California’s decision to change how much customers make from solar energy, which took effect last April, has pummeled the rooftop solar industry in the state, and industry experts expect a nearly 41 percent drop in sales this year.
“We expect installations to fall off sharply in 2024,” Solar Energy Industries Association spokesman Morgan Lyons, a national solar-energy industry trade association, told The Epoch Times.
The state’s Public Utilities Commission (CPUC) put in place a new policy in April that substantially reduced the amount of money solar customers make selling excess energy back to the grid.
The move slashed the value of solar energy shared back to the grid by solar homes and businesses by up to 80 percent overnight, according to the California Solar and Storage Association, a state solar industry association with over 550 member companies.
Preliminary estimates provided by the Solar Energy Industries Association show sales in California were expected to decrease to 1,375 this year—940 fewer installations than last year.
Before California’s new rule went into effect, sales in the state were increasing, according to Mr. Lyons.
Gov. Gavin Newsom promised to provide incentives for energy storage to reduce the losses, but those incentives did not materialize last year, according to the association.

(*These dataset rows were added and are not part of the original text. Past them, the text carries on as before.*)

Relaxed structures: Fm-3m NaBr(110) on R-3 CaSnO3(01-12)

4 cells of NaBr(110) on 3 of CaSnO3(01-12), with [001] along [01-1-1]; the film is strained by +1.8% and −0.9% in the plane and +0.1% along its normal. The learned potential PET-MAD placed the film on the substrate, for up to three pairs of terminations. DFT then relaxed up to 6 Å on each side of the interface, with the rest of the substrate held and the rest of the film rigid, and the same atoms of each slab alone.

The interface (36 Br, 30 Ca, 36 Na, 90 O and 30 Sn atoms), relaxed in r2SCAN+rVV10:
222
Lattice="0 5.9958 0 -16.5107 0 0 0 0 51.2" pbc="T T F"
O -15.893 4.533 6.751
O -10.389 4.533 6.751
O -4.886 4.533 6.751
O -14.823 1.416 7.026
O -9.319 1.416 7.026
O -3.816 1.416 7.026
Ca -13.906 3.558 7.031
Ca -8.402 3.558 7.031
Ca -2.899 3.558 7.031
Sn -16.467 0.306 7.401
Sn -10.964 0.306 7.401
Sn -5.46 0.306 7.401
O -12.169 1.908 7.826
O -6.665 1.908 7.826
O -1.162 1.908 7.826
O -12.708 5.287 8.084
O -7.205 5.287 8.084
O -1.701 5.287 8.084
Sn -13.782 0.902 8.783
Sn -8.279 0.902 8.783
Sn -2.775 0.902 8.783
Ca -11.048 3.626 8.898
Ca -5.545 3.626 8.898
Ca -0.041 3.626 8.898
O -15.557 5.937 9.213
O -10.053 5.937 9.213
O -4.55 5.937 9.213
O -14.406 2.862 9.333
O -8.903 2.862 9.333
O -3.399 2.862 9.333
O -13.08 0.979 10.721
O -7.576 0.979 10.721
O -2.072 0.979 10.721
O -11.963 3.858 11.001
O -6.46 3.858 11.001
O -0.956 3.858 11.001
Ca -11.028 0.103 11.204
Ca -5.524 0.103 11.204
Ca -0.021 0.103 11.204
Sn -13.761 2.901 11.282
Sn -8.258 2.901 11.282
Sn -2.754 2.901 11.282
O -14.883 4.468 11.979
O -9.379 4.468 11.979
O -3.876 4.468 11.979
O -15.387 1.834 12.154
O -9.883 1.834 12.154
O -4.38 1.834 12.154
Sn -11.007 3.411 12.841
Sn -5.504 3.411 12.841
Sn 0 3.411 12.841
Ca -13.759 0.2 12.974
Ca -8.255 0.2 12.974
Ca -2.752 0.2 12.974
O -12.797 2.445 13.132
O -7.294 2.445 13.132
O -1.79 2.445 13.132
O -11.673 5.351 13.391
O -6.17 5.351 13.391
O -0.666 5.351 13.391
O -15.845 3.477 14.783
O -10.341 3.477 14.783
O -4.838 3.477 14.783
O -14.721 0.387 15.042
O -9.217 0.387 15.042
O -3.713 0.387 15.042
Ca -13.759 2.633 15.2
Ca -8.255 2.633 15.2
Ca -2.752 2.633 15.2
Sn -11.007 5.417 15.334
Sn -5.504 5.417 15.334
Sn 0 5.417 15.334
O -12.131 0.999 16.02
O -6.628 0.999 16.02
O -1.124 0.999 16.02
O -12.635 4.36 16.196
O -7.131 4.36 16.196
O -1.628 4.36 16.196
Sn -13.759 5.937 16.883
Sn -8.255 5.937 16.883
Sn -2.752 5.937 16.883
Ca -11.007 2.726 17.016
Ca -5.504 2.726 17.016
Ca 0 2.726 17.016
O -15.549 4.971 17.174
O -10.046 4.971 17.174
O -4.542 4.971 17.174
O -14.425 1.881 17.433
O -8.921 1.881 17.433
O -3.418 1.881 17.433
O -13.093 0.007 18.825
O -7.589 0.007 18.825
O -2.086 0.007 18.825
O -11.969 2.913 19.084
O -6.465 2.913 19.084
O -0.962 2.913 19.084
Ca -11.007 5.158 19.242
Ca -5.504 5.158 19.242
Ca 0 5.158 19.242
Sn -13.759 1.947 19.376
Sn -8.255 1.947 19.376
Sn -2.752 1.947 19.376
O -14.883 3.524 20.062
O -9.379 3.524 20.062
O -3.876 3.524 20.062
O -15.387 0.89 20.238
O -9.883 0.89 20.238
O -4.38 0.89 20.238
Sn -16.499 2.458 20.925
Sn -11.01 2.459 20.925
Sn -5.502 2.462 20.938
Ca -2.739 5.24 21.023
Ca -13.754 5.253 21.025
Ca -8.238 5.254 21.005
O -12.803 1.499 21.212
O -7.3 1.52 21.235
O -1.788 1.499 21.212
O -11.688 4.405 21.481
O -6.161 4.404 21.503
O -0.657 4.408 21.472
O -15.821 2.498 22.846
O -10.381 2.496 22.853
O -4.815 2.517 22.874
O -9.213 5.462 22.994
O -14.68 5.447 23.06
O -3.685 5.458 23.075
Ca -13.689 1.677 23.324
Ca -8.281 1.725 23.327
Ca -2.714 1.666 23.268
Sn -16.468 4.477 23.392
Sn -11.017 4.475 23.413
Sn -5.463 4.469 23.433
O -12.07 0.057 24.23
O -6.554 0.066 24.193
O -1.073 0.07 24.176
O -1.614 3.408 24.197
O -12.62 3.433 24.333
O -7.088 3.435 24.326
Sn -8.299 5.015 24.771
Sn -13.807 4.992 24.919
Sn -2.727 4.963 24.86
Ca -16.356 1.855 25.139
O -15.516 3.95 25.125
O -9.924 3.901 25.064
Ca -5.372 1.841 25.211
O -4.451 3.952 25.194
Ca -10.905 1.885 25.29
O -8.959 0.676 25.61
O -14.399 0.783 25.582
O -3.427 0.599 25.779
Na -4.877 5.121 27.208
Br -1.769 3.74 27.49
Na -2.219 0.875 27.704
Br -13.688 3.824 27.655
Na -9.514 0.072 27.811
Na -13.959 0.831 27.794
Br -5.809 2.569 27.96
Br -9.879 3.014 28.001
Br -16.248 0.675 29.492
Na -16.058 3.685 29.573
Br -11.944 0.408 29.825
Br -3.738 0.102 29.894
Na -7.833 2.981 29.949
Na -3.755 3.142 29.947
Na -11.88 3.424 29.91
Br -7.762 5.957 29.953
Br -1.578 3.32 31.839
Br -14.087 3.401 31.828
Na -9.873 0.243 31.917
Na -1.616 0.32 31.891
Na -14.023 0.407 31.873
Na -5.775 0.177 31.964
Br -9.902 3.239 32.014
Br -5.743 3.169 31.995
Br -16.079 0.289 34.009
Br -11.951 0.289 34.009
Br -7.824 0.289 34.009
Br -3.696 0.289 34.009
Na -16.079 3.287 34.009
Na -11.951 3.287 34.009
Na -7.824 3.287 34.009
Na -3.696 3.287 34.009
Na -14.015 0.289 36.094
Na -9.887 0.289 36.094
Na -5.76 0.289 36.094
Na -1.632 0.289 36.094
Br -14.015 3.287 36.094
Br -9.887 3.287 36.094
Br -5.76 3.287 36.094
Br -1.632 3.287 36.094
Br -16.079 0.289 38.179
Br -11.951 0.289 38.179
Br -7.824 0.289 38.179
Br -3.696 0.289 38.179
Na -16.079 3.287 38.179
Na -11.951 3.287 38.179
Na -7.824 3.287 38.179
Na -3.696 3.287 38.179
Na -14.018 0.288 40.233
Na -9.89 0.288 40.233
Na -5.762 0.288 40.233
Na -1.635 0.288 40.233
Br -14.014 3.286 40.283
Br -9.887 3.286 40.283
Br -5.759 3.286 40.283
Br -1.631 3.286 40.283
Br -16.08 0.288 42.321
Br -11.953 0.288 42.321
Br -7.825 0.288 42.321
Br -3.697 0.288 42.321
Na -16.072 3.288 42.444
Na -11.944 3.288 42.444
Na -7.816 3.288 42.444
Na -3.689 3.288 42.444
Na -14.019 0.29 44.257
Na -9.892 0.29 44.257
Na -5.764 0.29 44.257
Na -1.636 0.29 44.257
Br -14.009 3.285 44.473
Br -9.881 3.285 44.473
Br -5.753 3.285 44.473
Br -1.626 3.285 44.473

The strained slab of Fm-3m NaBr(110) alone (36 Br and 36 Na atoms), relaxed in r2SCAN+rVV10:
72
Lattice="0 5.9958 0 -16.5107 0 0 0 0 30.24" pbc="T T F"
Br -13.998 3.278 6.742
Br -9.87 3.278 6.742
Br -5.743 3.278 6.742
Br -1.615 3.278 6.742
Na -14.006 0.282 6.955
Na -9.878 0.282 6.955
Na -5.75 0.282 6.955
Na -1.623 0.282 6.955
Na -16.063 3.279 8.77
Na -11.935 3.279 8.77
Na -7.808 3.279 8.77
Na -3.68 3.279 8.77
Br -16.067 0.281 8.893
Br -11.94 0.281 8.893
Br -7.812 0.281 8.893
Br -3.684 0.281 8.893
Br -14.001 3.28 10.934
Br -9.873 3.28 10.934
Br -5.745 3.28 10.934
Br -1.618 3.28 10.934
Na -14.002 0.282 10.978
Na -9.875 0.282 10.978
Na -5.747 0.282 10.978
Na -1.619 0.282 10.978
Br -16.065 0.283 13.034
Br -11.938 0.283 13.034
Br -7.81 0.283 13.034
Br -3.682 0.283 13.034
Na -16.065 3.281 13.034
Na -11.938 3.281 13.034
Na -7.81 3.281 13.034
Na -3.682 3.281 13.034
Na -14.002 0.283 15.119
Na -9.874 0.283 15.119
Na -5.746 0.283 15.119
Na -1.619 0.283 15.119
Br -14.002 3.281 15.119
Br -9.874 3.281 15.119
Br -5.746 3.281 15.119
Br -1.619 3.281 15.119
Br -16.065 0.283 17.204
Br -11.938 0.283 17.204
Br -7.81 0.283 17.204
Br -3.682 0.283 17.204
Na -16.065 3.281 17.204
Na -11.938 3.281 17.204
Na -7.81 3.281 17.204
Na -3.682 3.281 17.204
Na -14.004 0.283 19.258
Na -9.876 0.283 19.258
Na -5.749 0.283 19.258
Na -1.621 0.283 19.258
Br -14.001 3.28 19.307
Br -9.873 3.28 19.307
Br -5.745 3.28 19.307
Br -1.618 3.28 19.307
Br -16.067 0.282 21.346
Br -11.939 0.282 21.346
Br -7.811 0.282 21.346
Br -3.683 0.282 21.346
Na -16.058 3.283 21.469
Na -11.931 3.283 21.469
Na -7.803 3.283 21.469
Na -3.675 3.283 21.469
Na -14.006 0.284 23.282
Na -9.878 0.284 23.282
Na -5.75 0.284 23.282
Na -1.623 0.284 23.282
Br -13.995 3.279 23.498
Br -9.867 3.279 23.498
Br -5.74 3.279 23.498
Br -1.612 3.279 23.498
Relaxed surfaces of Ir3Se8 (R-3)

Miller indices refer to the conventional cell with roughly a = 8.5 Å, c = 10.4 Å. A slab's termination, or an adsorbate's site, needn't be the most stable one. Unless it was free, the lattice is the bulk crystal's, which may come from another functional.

A (10-11) slab (6 Ir and 16 Se atoms), relaxed in RPBE with the first 15 atoms held:
22
Lattice="6.1086 0 0 -0.0531 6.1083 0 0 0 24.9893" pbc="T T F"
Se 3.805 1.989 5.817
Se 5.125 5.16 5.944
Se 1.986 3.815 6.16
Ir 5.875 2.942 6.734
Ir 2.938 5.95 6.776
Se 0.634 0.624 7.369
Se 3.718 0.623 9.014
Se 5.306 3.694 8.985
Ir 5.976 6.028 9.728
Se 2.178 5.325 10.442
Se 0.59 2.253 10.471
Se 5.199 5.244 12.018
Se 3.648 2.21 12.085
Ir 5.976 2.947 12.782
Ir 2.895 6.001 12.782
Se 0.636 0.632 13.517
Se 2.198 3.67 13.504
Se 3.656 0.495 15.185
Se 5.291 3.597 15.203
Ir 6.012 5.967 15.687
Se 2.115 5.231 16.528
Se 0.396 2.077 16.657

A (10-11) slab with H added as an adsorbate (1 H, 6 Ir and 16 Se atoms), relaxed in RPBE with the first 15 atoms held:
23
Lattice="6.1086 0 0 -0.0531 6.1083 0 0 0 24.9893" pbc="T T F"
Se 3.805 1.989 5.817
Se 5.125 5.16 5.944
Se 1.986 3.815 6.16
Ir 5.875 2.942 6.734
Ir 2.938 5.95 6.776
Se 0.634 0.624 7.369
Se 3.718 0.623 9.014
Se 5.306 3.694 8.985
Ir 5.976 6.028 9.728
Se 2.178 5.325 10.442
Se 0.59 2.253 10.471
Se 5.199 5.244 12.018
Se 3.648 2.21 12.085
Ir 5.976 2.947 12.782
Ir 2.895 6.001 12.782
Se 0.627 0.637 13.489
Se 2.197 3.678 13.519
Se 3.573 0.469 15.214
Se 5.248 3.574 15.165
Ir 5.903 5.933 15.786
Se 2.042 5.19 16.507
Se 0.252 2.097 16.702
H 5.432 5.518 17.251

A (10-11) slab with H added as an adsorbate (1 H, 6 Ir and 16 Se atoms), relaxed in RPBE with the first 14 atoms held:
23
Lattice="6.1086 0 0 -0.0531 6.1083 0 0 0 24.9893" pbc="T T F"
Se 0.391 2.083 5.82
Se 2.115 5.232 5.952
Ir 6.01 5.97 6.787
Se 3.655 0.494 7.298
Se 5.291 3.601 7.281
Se 0.645 0.65 8.943
Se 2.195 3.684 9.011
Ir 5.976 2.947 9.707
Ir 2.895 6.001 9.707
Se 3.648 2.21 10.404
Se 5.199 5.244 10.471
Se 0.59 2.253 12.018
Se 2.178 5.325 12.047
Ir 5.976 6.028 12.761
Se 3.686 0.591 13.443
Se 5.29 3.703 13.452
Se 0.594 0.639 15.165
Se 2.142 3.689 15.257
Ir 5.879 3.013 15.719
Ir 2.893 5.995 15.831
Se 3.682 2.183 16.58
Se 5.14 5.217 16.565
H 2.398 5.772 17.337

A (10-11) slab with S added as an adsorbate (6 Ir, 1 S and 16 Se atoms), relaxed in RPBE with the first 15 atoms held:
23
Lattice="6.1086 0 0 -0.0531 6.1083 0 0 0 24.9893" pbc="T T F"
Se 3.805 1.989 5.817
Se 5.125 5.16 5.944
Se 1.986 3.815 6.16
Ir 5.875 2.942 6.734
Ir 2.938 5.95 6.776
Se 0.634 0.624 7.369
Se 3.718 0.623 9.014
Se 5.306 3.694 8.985
Ir 5.976 6.028 9.728
Se 2.178 5.325 10.442
Se 0.59 2.253 10.471
Se 5.199 5.244 12.018
Se 3.648 2.21 12.085
Ir 5.976 2.947 12.782
Ir 2.895 6.001 12.782
Se 0.642 0.61 13.48
Se 2.207 3.673 13.519
Se 3.597 0.559 15.137
Se 5.224 3.726 15.164
Ir 5.959 6.058 15.713
Se 2.111 5.282 16.495
Se 0.459 2.175 16.762
S 5.401 0.718 17.912

A (10-11) slab with S added as an adsorbate (6 Ir, 1 S and 16 Se atoms), relaxed in RPBE with the first 14 atoms held:
23
Lattice="6.1086 0 0 -0.0531 6.1083 0 0 0 24.9893" pbc="T T F"
Se 0.391 2.083 5.82
Se 2.115 5.232 5.952
Ir 6.01 5.97 6.787
Se 3.655 0.494 7.298
Se 5.291 3.601 7.281
Se 0.645 0.65 8.943
Se 2.195 3.684 9.011
Ir 5.976 2.947 9.707
Ir 2.895 6.001 9.707
Se 3.648 2.21 10.404
Se 5.199 5.244 10.471
Se 0.59 2.253 12.018
Se 2.178 5.325 12.047
Ir 5.976 6.028 12.761
Se 3.684 0.599 13.498
Se 5.334 3.702 13.453
Se 0.584 0.604 15.095
Ir 5.779 2.913 15.728
Ir 2.937 5.984 15.764
Se 1.941 3.676 16.104
Se 5.129 5.13 16.582
Se 3.865 1.935 16.829
S 2.06 5.066 17.836

A (10-11) slab with S added as an adsorbate (6 Ir, 1 S and 16 Se atoms), relaxed in RPBE with the first 15 atoms held:
23
Lattice="6.1086 0 0 -0.0531 6.1083 0 0 0 24.9893" pbc="T T F"
Se 3.805 1.989 5.817
Se 5.125 5.16 5.944
Se 1.986 3.815 6.16
Ir 5.875 2.942 6.734
Ir 2.938 5.95 6.776
Se 0.634 0.624 7.369
Se 3.718 0.623 9.014
Se 5.306 3.694 8.985
Ir 5.976 6.028 9.728
Se 2.178 5.325 10.442
Se 0.59 2.253 10.471
Se 5.199 5.244 12.018
Se 3.648 2.21 12.085
Ir 5.976 2.947 12.782
Ir 2.895 6.001 12.782
Se 0.64 0.641 13.547
Se 2.185 3.687 13.507
Se 3.578 0.525 15.133
Se 5.263 3.574 15.135
Ir 5.882 5.983 15.857
Se 2.138 5.199 16.505
Se 0.346 2.179 16.666
S 4.774 5.465 17.767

Since the decision, the solar industry has had business closures and depression-level layoffs, the association wrote in a press release in December.

“All over California we are seeing the grim reality of how the CPUC’s cuts to solar are taking livelihoods away from thousands of families,” the association’s Executive Director Bernadette Del Chiaro said in the press release. “No one would expect a supposed climate leader like California to be pulling the plug on green jobs and our fastest and most accessible path to a clean energy future.”